- [DOCUMENT EXCERPT]

Step by step solution

01

Find conduction heat transfer through the slab

For this, we will use Fourier's law of heat conduction: \(q_{cond} = k * A * \frac{T_{in} - T_{out}}{d}\) Where \(k = 2 \mathrm{~W} / \mathrm{m} \cdot \mathrm{K}\) is the thermal conductivity, \(A = 15 \mathrm{~m} * 20 \mathrm{~m}\) is the area of the slab, \(T_{in} = 15 ^{\circ} \mathrm{C}\) is the inner surface temperature, \(T_{out}\) is the outer surface temperature, and \(d = 0.22 \mathrm{~m}\) is the thickness of the slab.

02

Find the radiation heat transfer from the slab to the sky

We will use the radiation heat transfer equation: \(q_{rad} = \epsilon * A * \sigma * (T_{out}^{4} - T_{sky}^{4})\) Where \(\epsilon = 0.9\) is the emissivity, \(\sigma = 5.67 × 10^{-8} \mathrm{~W} / \mathrm{m}^{2} \cdot \mathrm{K}^{4}\) is the Stefan-Boltzmann constant, and \(T_{sky} = 255 \mathrm{~K}\) is the sky temperature during the night.

03

Find the convection heat transfer from the slab to the ambient air

Using Newton's law of cooling: \(q_{conv} = h * A * (T_{out} - T_{amb})\) Where \(h = 15 \mathrm{~W} / \mathrm{m}^{2} \cdot \mathrm{K}\) is the convection heat transfer coefficient and \(T_{amb} = 10 ^{\circ} \mathrm{C}\) is the ambient temperature.

04

Combine the heat transfer equations and find the outer surface temperature

Add the conduction, radiation, and convection heat transfer equations together: \(q_{cond} = q_{rad} + q_{conv}\) Substitute the equations from steps 1, 2, and 3 into this equation and solve for \(T_{out}\).

05

Find the total heat transfer through the roof

Plug the value of \(T_{out}\) obtained in step 4 into the conduction heat transfer equation obtained in step 1 to calculate the heat transfer rate, \(q_{cond}\).

06

Determine the energy lost during a 14-hour period

Multiply the heat transfer rate by the duration of time: \(E_{lost} = q_{cond} * (14 \mathrm{~hours} * 3600 \mathrm{~s} / \mathrm{hour})\)

07

Determine the amount of natural gas energy required to compensate for the energy lost

We're given the efficiency of the furnace, which is 85 percent, so divide the energy lost by the efficiency to find the amount of natural gas energy required: \(E_{ng} = \frac{E_{lost}}{0.85}\)

- [WHAT TO DO]
1 > Explain why the energy lost is divided by 0.85 in the last step of the solution on heat transfer through the roof.
2 > Please list the headings of all seven numbered steps in the solution on heat transfer through the roof, in order.

- [DATA SUPPLIED]
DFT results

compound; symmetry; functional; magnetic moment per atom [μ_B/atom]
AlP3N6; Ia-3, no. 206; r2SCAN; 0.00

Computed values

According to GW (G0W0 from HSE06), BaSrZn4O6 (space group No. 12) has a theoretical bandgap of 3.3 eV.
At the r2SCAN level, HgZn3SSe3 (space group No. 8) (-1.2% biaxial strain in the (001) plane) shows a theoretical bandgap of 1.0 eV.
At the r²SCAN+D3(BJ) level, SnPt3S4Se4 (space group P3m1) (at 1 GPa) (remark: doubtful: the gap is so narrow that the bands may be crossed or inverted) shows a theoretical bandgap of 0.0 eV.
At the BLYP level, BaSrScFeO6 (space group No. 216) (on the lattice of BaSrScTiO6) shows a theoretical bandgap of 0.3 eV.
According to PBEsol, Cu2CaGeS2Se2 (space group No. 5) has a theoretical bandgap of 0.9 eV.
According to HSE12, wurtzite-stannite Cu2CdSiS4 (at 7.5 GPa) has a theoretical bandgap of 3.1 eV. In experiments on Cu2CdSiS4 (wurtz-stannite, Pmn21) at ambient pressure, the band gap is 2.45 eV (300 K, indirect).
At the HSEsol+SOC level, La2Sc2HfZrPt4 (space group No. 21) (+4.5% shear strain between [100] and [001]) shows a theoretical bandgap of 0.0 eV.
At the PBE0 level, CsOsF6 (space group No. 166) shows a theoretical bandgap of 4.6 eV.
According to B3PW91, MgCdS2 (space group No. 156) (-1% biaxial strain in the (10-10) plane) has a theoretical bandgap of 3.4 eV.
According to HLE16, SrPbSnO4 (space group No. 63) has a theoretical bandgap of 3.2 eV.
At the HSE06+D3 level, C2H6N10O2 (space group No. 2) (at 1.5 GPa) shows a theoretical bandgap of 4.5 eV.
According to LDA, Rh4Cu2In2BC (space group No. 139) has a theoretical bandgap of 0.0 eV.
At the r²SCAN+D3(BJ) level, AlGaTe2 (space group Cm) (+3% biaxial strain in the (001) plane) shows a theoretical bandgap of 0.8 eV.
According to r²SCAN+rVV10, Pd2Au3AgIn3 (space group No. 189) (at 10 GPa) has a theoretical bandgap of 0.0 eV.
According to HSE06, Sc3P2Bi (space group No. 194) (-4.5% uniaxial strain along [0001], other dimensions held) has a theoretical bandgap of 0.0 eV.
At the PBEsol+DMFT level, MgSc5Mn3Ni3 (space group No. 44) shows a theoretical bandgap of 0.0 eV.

...

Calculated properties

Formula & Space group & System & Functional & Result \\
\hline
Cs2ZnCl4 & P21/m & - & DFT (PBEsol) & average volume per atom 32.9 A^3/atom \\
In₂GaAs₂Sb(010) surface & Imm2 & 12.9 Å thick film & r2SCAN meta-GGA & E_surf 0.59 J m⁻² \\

...

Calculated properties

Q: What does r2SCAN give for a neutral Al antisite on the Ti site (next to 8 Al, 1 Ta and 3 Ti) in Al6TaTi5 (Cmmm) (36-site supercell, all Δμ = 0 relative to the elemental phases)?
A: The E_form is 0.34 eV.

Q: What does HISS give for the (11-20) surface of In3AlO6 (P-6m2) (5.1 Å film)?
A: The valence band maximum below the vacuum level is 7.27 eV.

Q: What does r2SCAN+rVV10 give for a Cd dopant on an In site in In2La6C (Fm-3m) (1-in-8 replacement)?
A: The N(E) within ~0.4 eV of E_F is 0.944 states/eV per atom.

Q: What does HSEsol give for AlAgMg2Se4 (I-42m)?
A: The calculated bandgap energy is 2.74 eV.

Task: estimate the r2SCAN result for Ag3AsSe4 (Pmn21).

- [ACTIVITY ANSWERS]
1 > The furnace has a given efficiency of 85 percent, so the energy lost is divided by that efficiency to find the amount of natural gas energy required.

2 >
- Find conduction heat transfer through the slab
- Find the radiation heat transfer from the slab to the sky
- Find the convection heat transfer from the slab to the ambient air
- Combine the heat transfer equations and find the outer surface temperature
- Find the total heat transfer through the roof
- Determine the energy lost during a 14-hour period
- Determine the amount of natural gas energy required to compensate for the energy lost